Hacker News new | ask | show | jobs
by markus_zhang 2101 days ago
I'm wondering what you guys think about columnar databases and wide tables.

We use Vertica and from senior colleagues and even Vertica developers I got the impression that big wide tables are good because it eliminates the needs of join. Thus we don't use star schema and just wide tables.

However I think data modelling is also about embedding proper business logic and it would be a lot more confusing if two unrelated columns are stuffed in the same table.

For example let's say my event based game has a base for each player and he can do a lot of things in his base. If we use a wide table then we wilk see columns related to factory building side by side with pig feeding, and because each small feature has some unique columns, a lot of those columns are NULL simply because this event json doesn't even have th fields.

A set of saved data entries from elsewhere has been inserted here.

DFT results

SevenNet-l3i5 (machine-learned potential) gives Ba₂Mg₂TeSe₃ [Pm, No. 6] an average volume per atom of 30.4 Å3/atom. DFT (LDA) gives B19 TiAu [Pmma, No. 51] ((100) in-plane biaxial strain of -2%) (remark: doubtful) an average volume per atom of 15.4 Å3/atom. Measurements on unstrained TiAu (Pm-3m) find a volume of 17.23 Å³/atom (diffraction). DFT (r2SCAN) predicts that PtCdAg₂ [P4mm, No. 99] has an average volume per atom of 17.2 Å3/atom. PBEsol+D3(BJ) predicts that CsH₂I [Pmmn, No. 59] has an average volume per atom of 26.8 Å3/atom. DFT (PBEsol) gives SiTe₂ [I4̄2d, No. 122] (-0.8% uniaxial strain parallel to [001]) an average volume per atom of 32.4 Å3/atom. MACE-MPA-0 (machine-learned potential) predicts that zircon ScVO₄ (under 6 GPa) has an average volume per atom of 11.8 Å3/atom. As measured, ScVO4 (I41/amd) at ambient pressure has a volume of 11.72 Å³/atom (diffraction). hybrid DFT (HSE06) gives Y₃ZnCd₂In₆ [C2/m, No. 12] an average volume per atom of 23.6 Å3/atom. HISS predicts that Sn₂SiGe₂ [R3m, No. 160] (under 2 GPa) has an average volume per atom of 25.7 Å3/atom.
Calculations on SrHf7O15 in P1 with r²SCAN yield an energy separation between the two highest valence bands of 0.05 eV.
Calculations on Sc2Cu6Al5 in Pm-3 with r²SCAN yield an average volume per atom of 14.3 Å³ per atom.
Calculations on Pd4ZnAl3 intermetallic in R-3m with r²SCAN yield a reflection dip wavelength λ_dip of 440 nm and a minimum reflectance of the dip of 18 %.
Calculations on Ir-193 Moessbauer spectrometry of scandium iridium germanide Sc2IrGe2 in P4/mbm with r²SCAN yield an Ir isomer shift relative to Ir metal of -0.35 mm/s.
Calculations on the hafnium platinum nitride Hf4PtN2 in Cmcm with r²SCAN yield a 5d orbital population per Hf atom (occupied states) of 2.7, a hafnium 5d band centre (filled states only, Fermi level at zero) of -3.12 eV, a 5d orbital population per Pt atom (occupied states) of 8.7, a platinum 5d band centre (filled states only, Fermi level at zero) of -4.44 eV, a 2p orbital population per N atom (occupied states) of 4.1 and a nitrogen 2p band centre (filled states only, Fermi level at zero) of -5.32 eV.
With r²SCAN, we obtain for La2ZnIn3 intermetallic in Fmmm a Zn–In nearest-neighbor distance of 2.71 Å and a La–In nearest-neighbor distance of 3.41 Å.
Calculations on TmPdGa2 intermetallic in Cmcm with r²SCAN yield a bulk modulus B of 112 GPa.
With r²SCAN, we obtain for Sr4Pd5PtP6 in Immm an ε′(633 nm) of 2.0 and an ε″(633 nm) of 10.
Calculations on TaAl intermetallic in Cmmm with r²SCAN yield a Ta 5d projected DOS at the Fermi level (states/eV per Ta atom) of 0.48 and an Al 3p projected DOS at the Fermi level (states/eV per Al atom) of 0.087.
Calculations on the dysprosium iron boride DyFe2B2 in I4/mmm with r²SCAN yield an interband contribution to ε_2 at 3 eV of 14 and an interband contribution to ε_2 at 5 eV of 9.4.
Calculations on Mo2CuGa5 in Cmmm with r²SCAN yield a mean net atomic charge of Mo from Bader analysis of 0.18 e, a mean net atomic charge of Cu from Bader analysis of -0.26 e and a mean net atomic charge of Ga from Bader analysis of -0.02 e.
With r²SCAN, we obtain for the copper phosphide Cu11P3 in Amm2 an interband contribution to ε_2 at 0.5 eV of 57, an interband contribution to ε_2 at 0.75 eV of 53, an interband contribution to ε_2 at 1 eV of 42, an interband contribution to ε_2 at 1.25 eV of 34, an interband contribution to ε_2 at 1.5 eV of 28 and an interband contribution to ε_2 at 2 eV of 20.
With r²SCAN, we obtain for YMg2Ir intermetallic in Cmcm a R(450 nm) of 49 %, a R(550 nm) of 49 %, a R(633 nm) of 49 % and a R(650 nm) of 50 %.
With r²SCAN, we obtain for Li4Pd3 intermetallic in I4/mmm a spectral width of the indefinite-permittivity range of 0.00 eV and a mean ε2 over 800–2500 nm (interband only, no Drude term) of 14.
Calculations on Zr2CuAl8 intermetallic in P4/mmm with r²SCAN yield an absolute value of the nuclear quadrupole coupling constant of copper of 14.8 MHz and a frequency of the uppermost Cu NQR line of 7.39 MHz.
Calculations on the niobium vanadium tin carbide NbV3Sn2C2 in P3m1 with r²SCAN yield a DOS at E_F of 0.54 per eV per atom.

I'm wondering if we should use Vertica for a transactional type table and then use say sql server for dwh and build more traditional data modelling. But this could be awfully wrong maybe...

2 comments

A few comments based on lots and lots of experience:

- Wide tables in columnar DBs can make some analytics queries easier to write and sometimes more performant.

- Wide tables can come at high storage cost and make other queries less performant (like SELECT *)

- How much of these things happen is extremely DB dependent. How does the DB's underlying storage mechanism work? How is the data partitioned and distributed? How sophisticated and storage-aware is the query planner? How large is your data? How fast is your data growing? How fast do you need a new data point to be reflected in your dashboard?

There's no free lunch when it comes to this stuff. A perfect solution doesn't exist, but the technology is getting better all the time. I've personally never used sql server as a data warehouse but plenty of folks do.

The stuff I use that I recommend very highly - Snowflake, TimescaleDB, vanilla Postgres. Also, use dbt.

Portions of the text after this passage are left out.